Prove that if $\sigma$ is the $m$-cycle $(a_1 a_2 \ldots a_m)$, then for all $i \in \{ 1, 2, \ldots, m \}$, $\sigma^i(a_k) = a_q$, where $q$ is the least positive residue of $k+i$ mod $m$. Deduce that $|\sigma| = m$.

We proceed by induction on $i$. Note that the least positive residue of $a$ mod $b$ is precisely the (unique) remainder $r$ satisfying $0 \leq r < |b|$, given $a = qb + r$ by the Division Algorithm.

The base case $i = 1$ follows from the definition of cycle notation; either $k+1 < m$, so $\sigma(a_k) = a_{k+1}$ and we have $k+1 = 0 \cdot m + (k+1)$, or $k+1 = m$, so that $\sigma(a_k) = a_1$ and we have $k+1 = 1 \cdot m + 0$.

Now suppose the conclusion holds for 1 and for some $n$ with $1 \leq n < m$. Then we have $\sigma^{n+1}(a_k) = \sigma(\sigma^n(a_k)) = \sigma(a_p) = a_q$, where p is the least positive residue of $k+n$ mod m, and $q$ the least positive residue of $p+1$ mod m; say $k+n = g \cdot m + p$ with $0 \leq p < |m|$ and $p+1 = h \cdot m + q$ with $0 \leq h < |m|$. Solving the second equation for $p$ and substituting into the first, we have $k+n+1 = (h-g) \cdot m + q$, and by the uniqueness part of the Division Algorithm, $q$ is in fact the least positive residue of $k+n+1$ mod m.
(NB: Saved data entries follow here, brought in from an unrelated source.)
First-principles data

r2SCAN+rVV10 gives a HfC (100) [Fm-3m]/Pb2ZrTiO6 (100) [I4mm] [perovskite (110)] junction a shortest distance across of 2.07 Å and an interface dipole of 0.30 eV.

DFT results

Compound, Symmetry, Functional, Atomic volume [A^3/atom]
BiErO₄, C2/c, DFT-r2SCAN, 12.9
Ba2TmCu3O7, Pmmm, DFT-r2SCAN, 13.1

Task: estimate the r2SCAN result for an O atom (bonded to 4 Zn; 3.17 Å from the defect) at an O vacancy holding one H (charge -1; as H on metal; the missing O was bonded to 4 Zn; nearest metals Zn at 1.8 Å, Zn at 1.9 Å, Zn at 2.1 Å, Zn at 2.7 Å and Zn at 3.1 Å) in amorphous In-Zn oxide (In:Zn = 1:5) (remark: not checked against measurements; a learned potential made the glass; it may ionize in a larger cell; metals trap two of the electrons, and in HSE06 such forms are almost never as stable as charge +1; without the cell's charged background, about 0.2 eV higher per unit of positive charge; with the core hole its sign may differ).
Answer: initial-state O 1s core-level shift (CLS) from the mean O binding energy in the defect-free film 0.41 eV and O 1s BE shift (initial state only, same atom, defective minus pristine) 0.13 eV

Q: What does r2SCAN give for an O atom (of a hydroxyl; neighbours Ga at 1.94 Å (which has 5 O), Zn at 2.25 Å (5 O), In at 2.39 Å (5 O); H at 0.969 Å; 0.97 Å from the defect) at an O vacancy holding two H (charge +2; as one H on metal and a hydroxyl; the missing O was bonded to 3 In and 1 Zn; nearest metals In at 2.0 Å, In at 2.3 Å, In at 2.4 Å, Zn at 2.4 Å and Zn at 3.0 Å) in a-InGaZnO4 (remark: not checked against measurements; a learned potential made the glass; without the cell's charged background, about 0.2 eV higher per unit of positive charge; with the core hole its sign may differ)?
A: The initial-state O 1s core-level shift (CLS) from the mean O binding energy in the defect-free film is 1.26 eV and the O 1s BE shift (initial state only, same atom, defective minus pristine) is 1.65 eV.
DFT (LDA) run on AgAu3O4 (space group P1) (remark: doubtful: it includes the strain energy of another functional's geometry) finished: energy relative to the P1̄ ordering with 46% unlike pairs = 0.959 meV atom⁻¹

Thus, by induction, the conclusion holds for all $1 \leq n \leq m$.

Note in particular that $\sigma^m(a_k) = a_k$ for all $1 \leq k \leq m$; hence $\sigma^m = 1$. Moreover, if $1 \leq i < m$, $\sigma^i \neq 1$ since in particular, $\sigma^i(a_1) = a_{1+i}$; if $a_1 = a_{1+i}$ then we have $i = 0$ mod m, a contradiction. Hence $|\sigma| = m$.